FileWriterFactory¶
FileWriterFactory
is a DataWriterFactory of FileBatchWrites.
Creating Instance¶
FileWriterFactory
takes the following to be created:
-
WriteJobDescription
-
FileCommitProtocol
(Spark Core)
FileWriterFactory
is created when:
FileBatchWrite
is requested for a DataWriterFactory
Creating DataWriter¶
createWriter(
partitionId: Int,
realTaskId: Long): DataWriter[InternalRow]
createWriter
creates a TaskAttemptContext.
createWriter
requests the FileCommitProtocol to setupTask
(with the TaskAttemptContext
).
For a non-partitioned write job (i.e., no partition columns in the WriteJobDescription), createWriter
creates a SingleDirectoryDataWriter. Otherwise, createWriter
creates a DynamicPartitionDataSingleWriter.
createWriter
is part of the DataWriterFactory abstraction.

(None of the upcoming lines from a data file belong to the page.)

# Charges and bonding: K6Rb6Tl6Hg7Au7F32, polymorph F1 (part 2 of 2)

Calculated with VASP (r²SCAN+rVV10 and r²SCAN).

The nominal charges in K6Rb6Tl6Hg7Au7F32 are K +1, Rb +1, Tl +1, Hg +1, Au +1 and F -1.

critic2 took 22.0 s, reading the grids included, with 16 threads (AMD EPYC).

| Element | Valence | Mean N | Hirshfeld charge (e) | Bader charge (e) |
| --- | --- | --- | --- | --- |
| Rb | 9 | 8.676 | +0.324 | +0.900 |
| K | 9 | 8.741 | +0.259 | +0.887 |
| Tl | 15 | 14.514 | +0.486 | +1.372 |
| Hg | 20 | 19.610 | +0.390 | +0.758 |
| Au | 19 | 18.933 | +0.067 | -0.020 |
| F | 7 | 7.300 | -0.300 | -0.754 |

The nominal charges are oxidation states that were assumed with the composition, and not calculated, so they need not be this structure's. Against them the mean Bader charges are Rb +0.90 for +1 (90%), K +0.89 for +1 (89%), Tl +1.37 for +1 (137%), Hg +0.76 for +1 (76%), Au -0.02 for +1 (the opposite sign) and F -0.75 for -1 (75%).

The Bader charge of each atom (dots) and each element's mean (bars), with the assumed nominal charges (dashed).

Neighbours are pairs with no third atom in the sphere that they span, and within 1.2 times either atom's nearest distance, with each distance scaled by the two covalent radii. A contact with under a fifth of the density of the densest one between the same elements is left out, as is one whose line dips twice. Along each pair's straight line the density of all electrons was interpolated, and its least value found. That lies close to the bond critical point of an unbent bond. It is low where closed shells touch, and higher where electrons are shared. Its place divides the distance into two radii.

| Pair | Distance (Å) | In the cell | Least density (e/Å³) | First radius (Å) | Second radius (Å) |
| --- | --- | --- | --- | --- | --- |
| Tl2–F12 | 2.140 | 1 | 0.584 | 1.16 | 0.98 |
| Tl3–F4 | 2.140 | 1 | 0.581 | 1.16 | 0.98 |
| Tl6–F7 | 2.145 | 1 | 0.576 | 1.16 | 0.99 |
| Tl2–F28 | 2.152 | 1 | 0.566 | 1.16 | 0.99 |
| Tl3–F3 | 2.158 | 1 | 0.554 | 1.17 | 0.99 |
| Tl3–F15 | 2.162 | 1 | 0.552 | 1.17 | 0.99 |
| Tl5–F20 | 2.187 | 1 | 0.515 | 1.18 | 1.01 |
| Tl2–F29 | 2.189 | 1 | 0.517 | 1.18 | 1.01 |
| Tl5–F6 | 2.191 | 1 | 0.512 | 1.18 | 1.01 |
| Tl2–F21 | 2.204 | 1 | 0.499 | 1.19 | 1.01 |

Creating Hadoop TaskAttemptContext¶
createTaskAttemptContext(
partitionId: Int): TaskAttemptContextImpl
createTaskAttemptContext
creates a Hadoop JobID.
createTaskAttemptContext
creates a Hadoop TaskID (for the JobID
and the given partitionId
as TaskType.MAP
type).
createTaskAttemptContext
creates a Hadoop TaskAttemptID (for the TaskID
).
createTaskAttemptContext
uses the Hadoop Configuration (from the WriteJobDescription) to set the following properties:
Name | Value |
---|---|
mapreduce.job.id | the JobID |
mapreduce.task.id | the TaskID |
mapreduce.task.attempt.id | the TaskAttemptID |
mapreduce.task.ismap | true |
mapreduce.task.partition | 0 |
In the end, createTaskAttemptContext
creates a new Hadoop TaskAttemptContextImpl (with the Configuration
and the TaskAttemptID
).